You will find this true not only of legal documents, but also of technical documents. See RFCs. You will also find that those that do not accurately distinguish between what is permitted and what is prohibited, and what is mandatory and what is optional, store up trouble for later. Also see RFCs.
> I wonder how much shorter software licenses would be and how much
> easier they would be to understand if the compensation offered to
> those in the legal profession was inversely proportional to the number
> of words they used
I don't know anyone sensible who pays their lawyer by the word, and I know several lawyers who spend many an hour simplifying and shortening documents. In general, lawyers do what you pay them to do.
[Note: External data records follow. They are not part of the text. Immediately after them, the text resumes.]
Machine-learning estimates, not calculations

| crystal | functional | remark | interfacial work of separation [J m-2] |
|---|---|---|---|
| hexagonal tantalum disulfide (0001)/orthorhombic platinum digermanide (110) | ML-estimated r²SCAN+rVV10 | - | 0.67 |
| tetragonal NbIr(101)/cubic potassium telluride (110) | ML-estimated r²SCAN+rVV10 | this method failed a lab check: work of separation | 1 |
| cubic TiRe(111)/hexagonal terbium(0001) | ML-estimated r²SCAN+rVV10 | - | 4.11 |
| hexagonal titanium(10-10)/hexagonal zirconium monotelluride (11-20) | ML-estimated r²SCAN+rVV10 | - | 2.71 |
| Pm-3n V3Si(100) on Pa-3 RuTe2(100) | ML-estimated r²SCAN+rVV10 | this method failed a lab check: work of separation | 2.77 |
| cubic Cu15Si4(100)/cubic LaPb3(100) | ML-estimated r²SCAN+rVV10 | - | 2.05 |
| cubic bismuth germanate (110)/cubic lead sulfide (110) | ML-estimated r²SCAN+rVV10 | - | 0.81 |
| cubic scandium trialuminide (100)/tetragonal trinickel phosphide (110) | ML-estimated r²SCAN+rVV10 | - | 3.05 |
| hexagonal ruthenium(0001)/cubic strontium fluoride (111) | ML-estimated r²SCAN+rVV10 | this method failed a lab check: work of separation | 0.58 |
| Pm-3m YbIn(110) on Fm-3m Rb2PbCl6(110) | ML-estimated r²SCAN+rVV10 | this method failed a lab check: work of separation | 2.37 |
| cubic ErMg(110)/orthorhombic Ta5B6(010) | ML-estimated r²SCAN+rVV10 | - | 3.75 |
| tetragonal zirconium trialuminide (001)/hexagonal yttrium diboride (11-20) | ML-estimated r²SCAN+rVV10 | - | 2.71 |
| orthorhombic BaAg2(112)/monoclinic CuAl(11-2) | ML-estimated r²SCAN+rVV10 | - | 1.89 |
| P-421c Pd4Se(100) on I4/mmm ZrH2(101) | ML-estimated r²SCAN+rVV10 | - | 3.13 |
| orthorhombic iridium monosilicide (010)/orthorhombic YGe(001) | ML-estimated r²SCAN+rVV10 | - | 2.59 |
| tetragonal Sr4As2O(101)/tetragonal tin dioxide (101) | ML-estimated r²SCAN+rVV10 | - | 1.76 |
| tetragonal Hf5Te4(110)/cubic thorium monoselenide (100) | ML-estimated r²SCAN+rVV10 | - | 0.85 |
| cubic tantalum(110)/hexagonal gallium nitride (11-20) | ML-estimated r²SCAN+rVV10 | this method failed a lab check: work of separation | 3.22 |
| cubic PtIn2(110)/silicon carbide (110) [F-43m] | ML-estimated r²SCAN+rVV10 | this method failed a lab check: work of separation | 2.33 |
| Fm-3m ScS(100) on Fm-3m TiC(100) | ML-estimated r²SCAN+rVV10 | - | 1.32 |
| cubic HfMo2(110)/tetragonal Ir3Si(001) | ML-estimated r²SCAN+rVV10 | - | 6.05 |
| cubic silver oxide (110)/tetragonal lanthanum fluorosulfide (001) | ML-estimated r²SCAN+rVV10 | - | 1.16 |
| cubic ruthenium aluminide (100)/tetragonal magnesium germanium phosphide (101) | ML-estimated r²SCAN+rVV10 | this method failed a lab check: work of separation | 4.48 |
| hexagonal zinc(0001)/hexagonal La10Si8O3(10-10) | ML-estimated r²SCAN+rVV10 | - | 1.68 |
| hexagonal Al5C3N(0001)/rhombohedral KLaO2(0001) | ML-estimated r²SCAN+rVV10 | - | 0.28 |
| cubic SmRh(111)/hexagonal tungsten carbide (10-11) | ML-estimated r²SCAN+rVV10 | - | 3.69 |
| cubic PdGa(110)/tetragonal RuIn3(001) | ML-estimated r²SCAN+rVV10 | this method failed a lab check: work of separation | 2.44 |
| P-31c Ti6O(0001) on Pm-3m LaPd3(111) | ML-estimated r²SCAN+rVV10 | - | 3.73 |
| orthorhombic SrSi6N8(010)/rhombohedral tellurium trioxide (01-12) | ML-estimated r²SCAN+rVV10 | - | 3.91 |
| tetragonal Zr3Te(110)/cubic NbIr3(110) | ML-estimated r²SCAN+rVV10 | - | 6.18 |
| cubic vanadium(110)/cubic aluminum(111) | ML-estimated r²SCAN+rVV10 | - | 4.24 |
| hexagonal Ti2GaN(0001)/cubic zinc selenide (110) | ML-estimated r²SCAN+rVV10 | this method failed a lab check: work of separation | 2.66 |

Whilst it is true that as far as OSI approved licenses are concerned, the lawyer-written licenses are (probably, in general) word for word longer than lay-written ones, I bet the discussion in court over what is and what isn't permitted under (say) the original artistic license is going to be orders of magnitude longer than that under (say) the MPL.
Larry Rosen makes the point better than I can in his book.
All this boils down to a philosophical point about the purpose of licensing. Is the license there to serve as a definitive legal statement of the rights and obligations of each contributor, distributor, user and modifier, which provides both certainty and legal enforceability OR is it there to set out the philosophy of "what the original author would like to happen". If it's the latter, a license can perhaps be as simple as a statement of aspiration, with some permissive legal effect - from this point of view I can see both the point on license wording, and the point on license proliferation (how many different ways do you need to say "do what you want with it"?). But this thread started off on the assumption that the people with problems were large corporates, who have an additional transaction cost in assessing each license. For these, firstly I don't have a huge amount of sympathy (they are likely to have in house legal teams, and because of their size are likely to save more in aggregate over conventionally licensed software) and secondly they are precisely the sort of user/contributor who is going to be more fussed about the precise nature of license terms anyway (and thus want the legal certainty and
enforceability) for the very reason that they are used to reading commercial software license terms and negotiating on them. Without wishing to single out Mr Fink of HP, I am quite sure that HP writes its own software licenses in precise enforceable legal terms, rather than in vague aspirational terms of dubious enforceability in the hope that "the layman will understand them" - this should be the very last group from whom we should be concerned about special pleading on wording (as opposed to, say, consumer end users, where there is a clear case to be made to ensure the license is comprehensible).
One corollary of the above is that the explanation of the license need not be the license itself. Forrest has produced an excellent tool to help for geeks to understand (at least a subset of) OSI licenses in terms of what they include. It would not be a bad thing if each approved license had to include a (non-binding) explanation in plain English as well (the GPL attempts to do this, though inclusion as a prologue in the license itself is arguably not necessary).